▶ **To do**:
Please print each of the entries below exactly.

▶ **Listed entries**:
Formula, Symmetry, Case, Functional, Remark, Result, expt.
Pt₂B, P4/mmm, -, SevenNet-l3i5 (machine-learned potential), -, energy of formation 0.02 eV per atom, -
Zr₂TaSi₆, C222, -, PBEsol, -, bulk modulus 159 GPa, -
MgNi₂Al, P6₃/mmc, -, HSE06, -, theoretical band gap 0.00 eV, -
L10 NiFe, -, uniaxially strained by +1.5% along [100], TPSS, -, volume 11.0 Å³ per atom, unstrained NiFe (P4/mmm): volume 11.49 Å³/atom (diffraction)
LiFe₂Si, Fm-3m, -, HSE06, doubtful, elastic constant C11 73.41 GPa; elastic constant C12 106.9 GPa; elastic constant C44 100.5 GPa, -
Cd₅Hg₂S₆Se, Imm2, -, AM05, doubtful: it includes the strain energy of another functional's geometry, energy of formation -0.46 eV per atom, -
CdGeTeO₆, P312, -, r2SCAN, -, theoretical band gap 2.70 eV, -
Be₂Si₂PSb₃, C2, -, PBEsol, -, volume 22.0 Å³ per atom, -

| compound | system | theory | remark | result |
|---|---|---|---|---|
| monoclinic hafnia | Ru-for-Hf substitution (Ru_Hf), total spin moment of 2 μB in the 0 charge state and 1 μB in the -1 charge state | HISS | the host also self-traps holes; such barriers missed their lab check, and real ones can be far lower | Marcus barrier for hole capture in charge state -1 1.31 eV |
| amorphous-phase InGaZnO4 | In atom (bonded to 6 O; 3.26 Å from the defect) at interstitial H (charge -1; as a hydroxyl; nearest metals Ga at 2.3 Å, In at 2.8 Å, In at 2.9 Å, In at 3.2 Å and In at 3.3 Å) | HSE06 on r²SCAN geometries | such values missed their lab check, which had only other elements; a learned potential made the glass; it may ionize in a larger cell; metals trap two of the electrons, and in HSE06 such forms are almost never as stable as charge +1 | ¹¹⁵In C_Q -155 MHz |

DFT results

[r2SCAN shifted to the HSE06 gap] monoclinic Li4PtHfO6 (space group C2): RI (λ = 589 nm, ⊥ ab plane) = 2.06, refractive index along the a axis at 589 nm = 2.16, refractive index along the b axis at 589 nm = 2.16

Formula & Space group & Functional & Remark & Result \\
\hline
hexagonal LaTeF & P6_3/mmc & r2SCAN & - & direction-averaged hole mass mh (harmonic mean) 0.445 m_0 \\
cubic MgHfF6 & Fm-3m & GLLB-SC & doubtful & direction-averaged hole mass mh (harmonic mean) 4.508 m_0 \\
rhombohedral Rb2LuGaCl6 & R-3 & optB88-vdW & doubtful & direction-averaged hole mass mh (harmonic mean) 0.929 m_0 \\
rhombohedral CaAsS3 & R-3 & SG4 & - & direction-averaged hole mass mh (harmonic mean) 1.804 m_0 \\
monoclinic ZnTa2O6 & C2/m & r2SCAN & doubtful & direction-averaged hole mass mh (harmonic mean) 1.886 m_0 \\
trigonal MgZn5Se6 & P3m1 & r2SCAN & - & direction-averaged hole mass mh (harmonic mean) 0.384 m_0 \\
rhombohedral SrHfF6 & R-3m & PBEsol & doubtful & direction-averaged hole mass mh (harmonic mean) 2.920 m_0 \\
rhombohedral Mg4ZnO5 & R-3m & PBEsol & - & direction-averaged hole mass mh (harmonic mean) 1.172 m_0; polycrystalline shear modulus in the Voigt-Reuss-Hill approximation 107.9 GPa; polycrystalline Young's modulus (Hill) 265.9 GPa; C11 327.7 GPa; C12 90.10 GPa \\
Cs2ZnO2 & Ibam & r2SCAN & doubtful & direction-averaged hole mass mh (harmonic mean) 3.026 m_0 \\
monoclinic CuNb3O8 & C2/c & PBEsol & - & direction-averaged hole mass mh (harmonic mean) 2.226 m_0; polycrystalline shear modulus in the Voigt-Reuss-Hill approximation 49.28 GPa; polycrystalline Young's modulus (Hill) 132.6 GPa; ν (Hill average) 0.346; isotropic aggregate VP 6.053 km/s \\
rhombohedral Sb2S2Te & R3m & optB86b-vdW & - & direction-averaged hole mass mh (harmonic mean) 0.318 m_0 \\
tetragonal ZnBAlS4 & I-4 & r2SCAN & - & direction-averaged hole mass mh (harmonic mean) 1.186 m_0 \\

▶ **Result**:
Formula, Symmetry, Case, Functional, Remark, Result, expt.
Pt₂B, P4/mmm, -, SevenNet-l3i5 (machine-learned potential), -, energy of formation 0.02 eV per atom, -
Zr₂TaSi₆, C222, -, PBEsol, -, bulk modulus 159 GPa, -
MgNi₂Al, P6₃/mmc, -, HSE06, -, theoretical band gap 0.00 eV, -
L10 NiFe, -, uniaxially strained by +1.5% along [100], TPSS, -, volume 11.0 Å³ per atom, unstrained NiFe (P4/mmm): volume 11.49 Å³/atom (diffraction)
LiFe₂Si, Fm-3m, -, HSE06, doubtful, elastic constant C11 73.41 GPa; elastic constant C12 106.9 GPa; elastic constant C44 100.5 GPa, -
Cd₅Hg₂S₆Se, Imm2, -, AM05, doubtful: it includes the strain energy of another functional's geometry, energy of formation -0.46 eV per atom, -
CdGeTeO₆, P312, -, r2SCAN, -, theoretical band gap 2.70 eV, -
Be₂Si₂PSb₃, C2, -, PBEsol, -, volume 22.0 Å³ per atom, -

| compound | system | theory | remark | result |
|---|---|---|---|---|
| monoclinic hafnia | Ru-for-Hf substitution (Ru_Hf), total spin moment of 2 μB in the 0 charge state and 1 μB in the -1 charge state | HISS | the host also self-traps holes; such barriers missed their lab check, and real ones can be far lower | Marcus barrier for hole capture in charge state -1 1.31 eV |
| amorphous-phase InGaZnO4 | In atom (bonded to 6 O; 3.26 Å from the defect) at interstitial H (charge -1; as a hydroxyl; nearest metals Ga at 2.3 Å, In at 2.8 Å, In at 2.9 Å, In at 3.2 Å and In at 3.3 Å) | HSE06 on r²SCAN geometries | such values missed their lab check, which had only other elements; a learned potential made the glass; it may ionize in a larger cell; metals trap two of the electrons, and in HSE06 such forms are almost never as stable as charge +1 | ¹¹⁵In C_Q -155 MHz |

DFT results

[r2SCAN shifted to the HSE06 gap] monoclinic Li4PtHfO6 (space group C2): RI (λ = 589 nm, ⊥ ab plane) = 2.06, refractive index along the a axis at 589 nm = 2.16, refractive index along the b axis at 589 nm = 2.16

Formula & Space group & Functional & Remark & Result \\
\hline
hexagonal LaTeF & P6_3/mmc & r2SCAN & - & direction-averaged hole mass mh (harmonic mean) 0.445 m_0 \\
cubic MgHfF6 & Fm-3m & GLLB-SC & doubtful & direction-averaged hole mass mh (harmonic mean) 4.508 m_0 \\
rhombohedral Rb2LuGaCl6 & R-3 & optB88-vdW & doubtful & direction-averaged hole mass mh (harmonic mean) 0.929 m_0 \\
rhombohedral CaAsS3 & R-3 & SG4 & - & direction-averaged hole mass mh (harmonic mean) 1.804 m_0 \\
monoclinic ZnTa2O6 & C2/m & r2SCAN & doubtful & direction-averaged hole mass mh (harmonic mean) 1.886 m_0 \\
trigonal MgZn5Se6 & P3m1 & r2SCAN & - & direction-averaged hole mass mh (harmonic mean) 0.384 m_0 \\
rhombohedral SrHfF6 & R-3m & PBEsol & doubtful & direction-averaged hole mass mh (harmonic mean) 2.920 m_0 \\
rhombohedral Mg4ZnO5 & R-3m & PBEsol & - & direction-averaged hole mass mh (harmonic mean) 1.172 m_0; polycrystalline shear modulus in the Voigt-Reuss-Hill approximation 107.9 GPa; polycrystalline Young's modulus (Hill) 265.9 GPa; C11 327.7 GPa; C12 90.10 GPa \\
Cs2ZnO2 & Ibam & r2SCAN & doubtful & direction-averaged hole mass mh (harmonic mean) 3.026 m_0 \\
monoclinic CuNb3O8 & C2/c & PBEsol & - & direction-averaged hole mass mh (harmonic mean) 2.226 m_0; polycrystalline shear modulus in the Voigt-Reuss-Hill approximation 49.28 GPa; polycrystalline Young's modulus (Hill) 132.6 GPa; ν (Hill average) 0.346; isotropic aggregate VP 6.053 km/s \\
rhombohedral Sb2S2Te & R3m & optB86b-vdW & - & direction-averaged hole mass mh (harmonic mean) 0.318 m_0 \\
tetragonal ZnBAlS4 & I-4 & r2SCAN & - & direction-averaged hole mass mh (harmonic mean) 1.186 m_0 \\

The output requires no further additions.